Charlie Baines, who plays Santa to his brother Andrew’s Scrooge, likes to dress up as the jolly old elf even in midsummer. So it’s no surprise when he turns up at the Baines Building fully suited one July evening to pay a visit to his Grinchlike brother. The surprise comes when Charlie descends from the 30th floor with the news that “something really bad has happened” and that the police can reach him at his home. Acting on information received, the cops find Andrew shot to death and promptly arrest unruffled Charlie, unleashing a frenzy in the legal community. The defense team Gordon Moon assembles—his brother-in-law Vern Wagstaff and newly minted associate Eve Nyquist—is opposed by three ADA’s whose ties to the defense—basketball-playing Melba Wooten is a longtime adversary, David Ketchum is Eve’s lover and Agnes Wagstaff Moon is Vern’s sister and Gordon’s wife—guarantees sitcom complications. Even the trial judge, Hon. Marisol Estrada, is the Moons’s former maid. The amusing back-and-forth, though not for a minute believable, goes a long way to hide the wafer-thin mystery and characterization.
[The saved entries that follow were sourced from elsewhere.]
Relaxed structures from a DFT study of interstitial H in amorphous In2O3

They can include metastable forms and reference structures, such as a clean host or a free molecule. Learned potentials proposed many of the starting structures, and made any amorphous part.

A periodic cell (HIn72O108, charge -1), relaxed in r2SCAN:
181
Lattice="13.5484 0 0 0 13.5484 0 0 0 13.5484" pbc="T T T"
O 5.24 4.687 0.05
In 0.536 2.567 0.188
In 9.657 6.361 0.206
In 3.918 11.264 0.3
O 11.035 10.897 0.503
In 11.327 3.699 0.784
In 12.922 6.678 0.755
O 0.834 11.37 0.77
O 1.139 0.732 0.951
O 2.817 9.515 0.987
O 9.796 8.312 1.053
O 12.847 8.761 1.078
In 6.833 5.408 1.258
O 3.181 6.3 1.284
In 4.392 8.09 1.266
O 5.772 11.115 1.333
In 12.519 12.179 1.261
In 9.23 10.436 1.383
O 4.457 2.242 1.52
In 9.357 0.766 1.611
O 11.238 5.686 1.619
In 3.072 0.571 1.709
In 3.763 4.325 1.73
O 8.286 12.526 1.66
O 6.287 7.344 1.834
O 13.055 3.069 2.007
O 8.679 5.269 2.14
O 10.325 2.587 2.216
O 0.706 6.09 2.211
O 3.231 12.06 2.214
O 11.299 13.539 2.314
O 7.774 1.971 2.515
In 1.798 10.602 2.696
O 5.629 4.454 2.801
O 2.247 3.686 3.027
In 6.715 12.04 3.032
In 12.403 9.202 3.091
O 8.042 10.216 3.098
O 13.273 11.234 3.097
In 5.875 2.177 3.249
O 3.731 8.409 3.238
O 5.421 0.114 3.318
In 10.169 6.39 3.348
In 7.222 8.341 3.317
In 11.96 1.758 3.394
In 0.31 4.473 3.418
In 2.179 7.02 3.38
In 8.883 3.452 3.561
O 0.911 8.835 3.692
O 2.581 0.6 3.785
O 10.874 10.487 3.814
O 11.888 7.373 3.96
O 8.878 7.664 4.318
In 3.833 12.521 4.284
O 5.429 10.945 4.356
In 2.667 2.448 4.605
O 3.742 5.877 4.62
O 12.68 3.337 4.655
O 10.016 4.828 4.689
O 2.699 10.754 4.705
In 12.17 12.056 4.709
O 12.778 0.476 4.822
In 5.777 5.454 4.767
O 4.7 2.587 4.933
O 7.195 3.779 4.867
O 6.124 7.617 4.931
In 9.192 10.759 4.944
O 7.848 12.47 4.949
O 10.017 2.009 4.978
O 0.99 6.013 4.989
In 4.416 9.117 5.051
In 1.15 9.625 5.694
In 12.723 6.831 5.774
In 9.125 0.395 5.933
In 11.152 3.698 6.03
O 0.065 11.342 6.027
O 10.442 12.225 6.031
O 1.489 2.588 6.243
O 7.881 9.762 6.165
In 6.185 11.514 6.209
In 8.202 7.571 6.312
O 2.691 8.265 6.284
O 4.661 13.121 6.287
In 2.72 6.082 6.398
In 13.466 1.233 6.6
In 5.43 1.704 6.638
O 13.042 8.644 6.634
H 3.628 4.28 6.671
O 7.027 5.812 6.8
O 7.462 1.348 6.895
In 7.785 3.774 6.88
O 5.054 9.806 6.942
O 12.151 5.364 7.101
O 10.218 7.475 7.108
O 12.24 2.662 7.584
O 9.68 3.943 7.644
O 1.454 0.237 7.849
O 5.979 3.464 7.791
In 2.641 3.229 7.892
O 1.604 5.285 7.971
In 0.463 11.821 7.987
O 7.066 11.995 7.994
In 3.41 13.137 7.974
O 12.547 13.388 8.025
O 9.667 0.518 8.128
In 11.456 9.002 8.059
O 2.429 10.999 8.13
O 4.026 1.633 8.182
In 3.531 8.926 8.18
O 4.169 6.786 8.258
In 7.772 10.056 8.287
O 7.693 7.946 8.379
O 9.841 10.416 8.419
In 10.827 12.279 8.36
In 10.546 5.94 8.546
In 13.352 4.401 8.654
In 6.206 6.359 8.737
In 7.693 0.218 8.861
O 12.495 10.66 8.89
In 10.597 2.409 9.036
O 1.088 2.806 9.348
O 11.899 7.472 9.414
O 1.833 8.105 9.515
In 0.316 0.864 9.736
In 5.394 3.022 9.74
O 3.482 4.024 9.711
O 11.519 4.375 9.74
In 2.627 6.121 9.692
O 4.232 9.702 9.948
O 3.722 12.862 9.978
O 6.346 1.182 10.104
O 9.126 6.021 10.116
O 11.934 1.402 10.274
O 8.974 2.61 10.348
In 2.722 11.069 10.27
O 0.796 12.334 10.259
O 6.352 4.836 10.372
O 7.531 9.943 10.376
O 0.42 5.598 10.511
In 8.468 7.942 10.514
O 6.351 7.501 10.606
In 0.063 7.754 10.58
O 10.814 12.287 10.643
O 8.118 12.9 10.775
In 12.621 11.345 10.943
In 2.482 2.936 11.216
In 9.133 11.112 11.207
O 9.988 9.154 11.337
In 8.392 4.445 11.368
In 5.686 9.472 11.354
In 4.899 0.017 11.468
O 4.411 2.172 11.586
In 12.066 5.095 11.605
O 3.432 6.008 11.598
O 1.23 1.33 11.679
In 8.059 1.253 11.73
O 13.029 9.518 11.782
In 5.498 6.196 12.018
In 11.351 0.637 12.068
O 5.327 11.438 12.141
O 2.284 10.963 12.243
O 11.527 6.952 12.618
O 7.464 3.05 12.673
O 10.225 4.553 12.669
O 0.898 7.477 12.72
O 12.778 12.754 12.661
In 1.393 12.99 12.769
O 7.735 6.034 12.874
O 5.089 8.167 12.88
O 6.367 0.515 12.965
O 12.147 2.305 13.029
In 11.239 9.029 13.038
O 9.567 0.664 13.088
In 1.998 5.765 13.071
O 8.283 10.661 13.066
O 3.505 13.313 13.231
In 5.574 2.559 13.29
O 2.327 3.67 13.257
O 13.349 4.802 13.263
In 1.056 9.512 13.313
In 6.929 12.115 13.466

A periodic cell (HIn72O108, charge -1), relaxed in HSE06:
181
Lattice="13.5484 0 0 0 13.5484 0 0 0 13.5484" pbc="T T T"
O 5.254 4.701 0.057
In 0.539 2.602 0.203
In 9.666 6.356 0.207
In 3.908 11.268 0.303
O 11.01 10.864 0.532
In 11.318 3.7 0.8
In 12.932 6.676 0.77
O 0.803 11.368 0.77
O 1.17 0.775 0.921
O 9.762 8.313 1.001
O 2.813 9.527 0.985
O 12.835 8.748 1.095
In 6.836 5.434 1.27
O 3.154 6.277 1.255
In 4.362 8.066 1.26
In 9.176 10.407 1.329
O 5.76 11.145 1.339
In 12.482 12.151 1.264
O 4.463 2.252 1.492
In 9.354 0.766 1.599
O 11.232 5.692 1.618
In 3.078 0.572 1.691
In 3.78 4.341 1.745
O 8.275 12.535 1.654
O 6.27 7.356 1.853
O 13.044 3.068 2.012
O 8.675 5.263 2.149
O 10.314 2.585 2.217
O 3.202 12.066 2.2
O 11.299 0.015 2.269
O 0.678 6.09 2.261
O 7.777 1.965 2.55
In 1.767 10.621 2.686
O 5.632 4.456 2.799
O 2.264 3.684 3.035
In 6.731 12.022 3.042
In 12.395 9.191 3.108
O 8.07 10.192 3.086
O 13.249 11.236 3.097
In 5.86 2.138 3.206
O 3.707 8.364 3.234
O 5.43 0.086 3.293
In 7.225 8.331 3.337
In 11.941 1.749 3.401
In 0.322 4.446 3.428
In 10.169 6.36 3.362
In 2.146 7.019 3.403
In 8.874 3.445 3.58
O 0.897 8.845 3.693
O 2.625 0.611 3.761
O 10.921 10.445 3.939
O 11.864 7.369 3.981
O 8.843 7.589 4.333
In 3.841 12.508 4.259
O 5.434 10.931 4.353
In 2.699 2.441 4.604
O 3.737 5.864 4.649
O 12.676 3.324 4.651
O 10.046 4.795 4.679
In 5.771 5.476 4.746
O 2.693 10.748 4.67
O 12.761 0.465 4.826
In 12.189 12.034 4.755
O 4.733 2.545 4.907
O 7.214 3.865 4.894
O 6.094 7.617 4.913
O 7.846 12.448 4.949
O 10.008 1.999 4.983
O 0.986 6.014 5.008
In 4.397 9.108 5.032
In 9.196 10.774 4.959
In 1.152 9.617 5.683
In 12.72 6.825 5.779
In 9.121 0.392 5.939
In 11.159 3.689 6.038
O 0.1 11.335 6.043
O 10.435 12.249 6.031
O 1.507 2.547 6.224
O 7.904 9.744 6.167
In 6.16 11.492 6.215
In 8.233 7.575 6.343
O 2.68 8.266 6.291
O 4.645 13.095 6.277
In 2.709 6.086 6.406
In 13.464 1.227 6.596
In 5.445 1.698 6.63
O 13.043 8.636 6.62
H 3.619 4.252 6.66
O 7.448 1.293 6.886
In 7.786 3.842 6.895
O 7.038 5.857 6.856
O 5.014 9.802 6.916
O 12.158 5.362 7.109
O 10.224 7.471 7.149
O 12.237 2.654 7.582
O 9.683 3.944 7.642
O 6.007 3.432 7.785
O 1.446 0.228 7.853
In 2.635 3.214 7.881
O 1.614 5.273 7.976
In 0.47 11.814 8.004
O 7.07 11.976 7.977
In 3.401 13.144 7.961
O 12.552 13.375 8.015
O 9.659 0.519 8.138
O 4.021 1.626 8.137
In 11.486 9.003 8.059
In 3.52 8.937 8.187
O 2.433 11.007 8.159
O 4.176 6.802 8.272
In 7.825 10.074 8.286
O 7.704 7.98 8.401
O 9.88 10.424 8.38
In 10.83 12.296 8.377
In 10.571 5.948 8.575
In 13.359 4.403 8.665
In 7.676 0.207 8.841
In 6.207 6.411 8.759
O 12.513 10.653 8.894
In 10.597 2.411 9.04
O 1.078 2.797 9.328
O 11.92 7.487 9.422
O 1.83 8.073 9.507
In 0.304 0.855 9.725
In 5.405 3.041 9.73
O 3.477 3.994 9.705
In 2.642 6.112 9.681
O 11.539 4.382 9.754
O 4.21 9.69 9.969
O 3.761 12.861 9.955
O 6.353 1.201 10.084
O 9.142 6.041 10.135
O 11.921 1.376 10.268
In 2.743 11.098 10.285
O 0.784 12.33 10.25
O 8.999 2.64 10.363
O 6.348 4.859 10.36
O 7.531 9.961 10.368
O 0.418 5.598 10.524
In 8.478 7.962 10.512
O 6.374 7.516 10.633
In 0.079 7.75 10.587
O 10.816 12.254 10.639
O 8.139 12.926 10.748
In 12.625 11.342 10.941
In 2.478 2.898 11.194
In 9.119 11.13 11.209
In 8.4 4.46 11.373
O 9.964 9.171 11.362
In 5.685 9.48 11.353
In 4.896 0.029 11.463
O 1.241 1.294 11.635
O 4.414 2.171 11.572
In 12.078 5.094 11.626
O 3.447 6.016 11.578
In 8.068 1.265 11.704
O 13.025 9.522 11.79
In 5.502 6.208 12.023
In 11.377 0.673 12.089
O 5.311 11.436 12.149
O 2.26 10.983 12.243
O 7.447 3.049 12.633
O 11.537 6.948 12.631
O 10.239 4.559 12.681
O 0.911 7.489 12.725
O 12.761 12.76 12.671
In 1.379 13 12.78
O 6.367 0.527 12.936
O 7.745 6.019 12.893
O 5.095 8.169 12.89
O 12.171 2.36 13.008
In 2 5.761 13.025
In 11.241 9.017 13.036
O 8.245 10.711 13.046
O 9.581 0.714 13.077
O 2.302 3.668 13.194
O 3.502 13.307 13.225
In 5.569 2.584 13.26
O 13.37 4.833 13.276
In 1.051 9.52 13.313
In 6.892 12.143 13.481

A periodic cell (HIn72O108, charge +1), relaxed in r2SCAN:
181
Lattice="13.5484 0 0 0 13.5484 0 0 0 13.5484" pbc="T T T"
O 5.247 4.7 0.065
In 0.518 2.651 0.173
In 9.63 6.375 0.185
In 3.904 11.33 0.321
O 11.047 10.87 0.438
In 12.883 6.724 0.676
In 11.265 3.714 0.794
O 0.801 11.432 0.758
O 1.098 0.819 0.938
O 9.806 8.344 0.921
O 12.873 8.789 1.065
O 2.796 9.568 1.119
O 3.051 6.338 1.239
In 12.454 12.209 1.217
In 6.824 5.444 1.296
In 4.353 8.094 1.323
In 9.22 10.428 1.309
O 5.78 11.054 1.254
O 4.496 2.291 1.504
In 9.332 0.753 1.587
O 11.218 5.738 1.591
O 8.287 12.479 1.582
In 3.027 0.709 1.692
In 3.792 4.393 1.675
O 6.3 7.41 1.791
O 13.01 3.1 1.978
O 10.334 2.579 2.214
O 8.68 5.341 2.167
O 3.202 12.2 2.191
O 11.264 0.016 2.277
O 0.484 6.135 2.263
O 7.81 2.019 2.44
In 1.72 10.806 2.686
O 5.599 4.539 2.858
O 2.28 3.826 2.977
In 6.732 11.915 2.956
In 12.385 9.28 3.051
O 8.059 10.132 3.061
O 13.214 11.326 3.069
In 5.926 2.067 3.158
In 1.926 7.205 3.202
O 5.524 0.019 3.265
In 7.284 8.223 3.344
In 11.962 1.735 3.395
In 0.32 4.44 3.403
In 10.251 6.42 3.372
O 3.777 8.06 3.388
In 8.933 3.474 3.547
O 0.884 8.985 3.708
O 2.748 0.879 3.774
O 10.844 10.522 3.775
O 11.887 7.525 4.113
In 3.848 12.665 4.231
O 5.436 10.874 4.337
O 8.932 7.635 4.401
In 2.941 2.793 4.624
O 10.204 4.797 4.608
O 2.701 10.916 4.631
O 12.807 3.249 4.691
In 12.129 12.043 4.741
O 12.819 0.431 4.794
O 4.945 2.454 4.901
O 7.361 3.77 4.905
In 5.845 5.272 4.925
O 1.099 6.116 4.931
In 9.182 10.705 4.94
O 7.873 12.451 4.91
O 10.091 1.982 4.96
O 6.126 7.482 4.952
In 4.603 9.056 5.067
O 3.888 4.848 5.471
In 1.356 9.724 5.688
In 12.813 6.874 5.817
In 9.161 0.384 5.913
In 11.228 3.678 6.015
O 13.454 11.115 6.048
In 6.223 11.6 6.122
O 10.414 12.178 6.071
O 1.655 2.614 6.2
O 2.906 8.328 6.207
O 7.892 9.749 6.199
O 4.655 13.112 6.235
In 2.715 6.217 6.379
In 8.234 7.581 6.403
In 0.016 1.273 6.505
In 5.488 1.631 6.661
O 7.519 1.348 6.9
In 7.835 3.701 6.94
O 7.131 5.763 6.855
O 0.148 8.389 6.917
O 5.217 9.809 7.048
O 12.183 5.404 7.091
O 10.171 7.619 7.372
O 12.334 2.667 7.559
O 9.755 3.93 7.627
O 1.448 0.201 7.775
O 5.959 3.463 7.761
O 1.713 5.129 7.849
H 0.608 8.125 7.757
In 2.621 3.105 7.936
In 3.395 13.082 7.913
O 12.546 13.375 7.948
O 2.377 10.942 8.045
In 0.361 11.749 7.955
O 6.873 12.056 8.008
O 9.671 0.541 8.123
O 4.04 1.584 8.151
O 4.146 6.765 8.208
In 3.584 8.928 8.182
In 7.354 10.042 8.303
O 7.548 7.95 8.402
In 10.794 12.306 8.366
In 13.385 4.381 8.632
In 10.569 5.913 8.574
In 6.165 6.271 8.717
O 9.459 10.638 8.713
In 10.904 9.055 8.837
In 7.704 0.194 8.861
O 12.272 10.659 8.901
In 10.617 2.399 9.011
O 1.692 7.974 9.225
O 1.082 2.773 9.362
O 11.963 7.395 9.471
In 2.618 6.052 9.621
In 0.31 0.815 9.66
In 5.413 3.006 9.729
O 3.497 3.976 9.655
O 11.55 4.357 9.73
O 3.705 12.844 9.926
O 4.038 9.618 10.038
O 6.346 1.18 10.079
O 9.087 6.026 10.101
O 0.742 12.243 10.131
O 11.954 1.388 10.219
O 8.993 2.613 10.336
In 2.642 11.109 10.254
O 6.347 4.81 10.368
O 7.35 9.883 10.425
O 0.495 5.543 10.466
In 8.271 7.891 10.518
O 6.185 7.462 10.583
In 0.103 7.712 10.621
O 10.779 12.357 10.675
O 8.047 12.893 10.789
O 10.023 9.098 11.031
In 9.069 11.09 11
In 12.568 11.407 10.978
In 2.477 2.883 11.194
In 4.888 0.012 11.431
In 8.383 4.443 11.355
In 5.538 9.435 11.417
O 3.411 5.974 11.524
O 1.241 1.248 11.592
O 4.415 2.167 11.562
In 12.084 4.995 11.615
In 8.06 1.257 11.718
O 13.016 9.553 11.75
In 11.364 0.73 12.043
In 5.452 6.164 12.028
O 5.267 11.445 12.119
O 2.271 10.998 12.261
O 11.541 6.957 12.546
O 12.776 12.834 12.65
O 7.455 3.055 12.651
O 10.209 4.579 12.672
O 0.942 7.545 12.657
In 1.394 13.037 12.808
O 6.368 0.493 12.94
O 12.169 2.52 12.864
O 7.709 6.058 12.854
O 4.975 8.116 12.913
In 11.206 9.037 12.911
O 8.348 10.636 12.946
In 1.973 5.758 12.979
O 9.602 0.775 13.078
O 2.339 3.65 13.207
O 13.444 4.893 13.233
O 3.496 13.374 13.226
In 5.58 2.544 13.263
In 1.054 9.557 13.332
In 6.948 12.062 13.358

A periodic cell (HIn72O108, charge +1), relaxed in HSE06:
181
Lattice="13.5484 0 0 0 13.5484 0 0 0 13.5484" pbc="T T T"
O 5.25 4.712 0.072
In 0.508 2.685 0.193
In 9.629 6.367 0.196
In 3.89 11.333 0.319
O 11.024 10.838 0.469
In 12.883 6.72 0.698
In 11.258 3.713 0.799
O 9.755 8.351 0.845
O 0.774 11.43 0.759
O 1.132 0.86 0.9
O 12.867 8.773 1.092
O 2.79 9.578 1.106
O 3.049 6.327 1.219
In 9.165 10.41 1.25
In 12.423 12.182 1.221
In 6.825 5.48 1.305
In 4.34 8.091 1.32
O 5.766 11.076 1.259
O 4.515 2.298 1.488
In 9.333 0.746 1.572
O 11.209 5.742 1.597
O 8.274 12.477 1.585
In 3.035 0.713 1.665
In 3.827 4.421 1.707
O 6.295 7.438 1.809
O 13.002 3.106 1.988
O 11.265 0.034 2.243
O 10.321 2.58 2.209
O 8.676 5.341 2.175
O 3.176 12.21 2.171
O 0.487 6.125 2.283
O 7.816 1.985 2.483
In 1.696 10.821 2.673
O 5.61 4.585 2.857
O 2.308 3.833 2.988
In 6.745 11.871 2.969
In 5.916 1.986 3.128
In 12.386 9.265 3.079
O 8.097 10.108 3.053
O 13.192 11.322 3.07
In 1.912 7.21 3.214
O 5.533 13.512 3.27
In 11.935 1.733 3.407
In 0.34 4.417 3.4
In 10.261 6.379 3.399
O 3.754 8.062 3.378
In 7.31 8.209 3.359
In 8.923 3.456 3.559
O 2.799 0.895 3.74
O 0.881 8.989 3.713
O 10.901 10.468 3.919
O 11.896 7.491 4.126
In 3.838 12.657 4.21
O 5.439 10.834 4.341
O 8.92 7.564 4.421
In 2.97 2.786 4.622
O 10.218 4.753 4.602
O 2.661 10.954 4.601
O 12.801 3.253 4.682
O 12.8 0.429 4.805
In 12.153 12.024 4.785
O 4.977 2.448 4.868
O 7.388 3.821 4.933
In 5.855 5.274 4.917
O 1.13 6.115 4.94
O 6.121 7.464 4.929
O 7.867 12.422 4.921
O 10.092 1.966 4.961
In 9.191 10.719 4.968
In 4.627 9.015 5.067
O 3.914 4.853 5.487
In 1.377 9.726 5.675
In 12.852 6.854 5.812
In 9.162 0.381 5.921
In 11.235 3.673 6.025
O 13.495 11.117 6.067
In 6.19 11.594 6.119
O 10.413 12.2 6.085
O 1.674 2.59 6.18
O 2.92 8.328 6.206
O 7.923 9.716 6.201
O 4.637 13.103 6.222
In 2.737 6.213 6.39
In 8.258 7.572 6.431
In 0.014 1.273 6.504
In 5.496 1.639 6.641
O 7.512 1.321 6.881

But the courtroom byplay is so inconsequential that when Gordon has to stall the trial so Eve can investigate a crucial lead, most readers will scarcely notice anything different.

Breen (Eye of God, 2006, etc.) delivers a whodunit so easygoing and guileless that when its romantic leads first meet, Eve can tell David, “You sound like a series character.”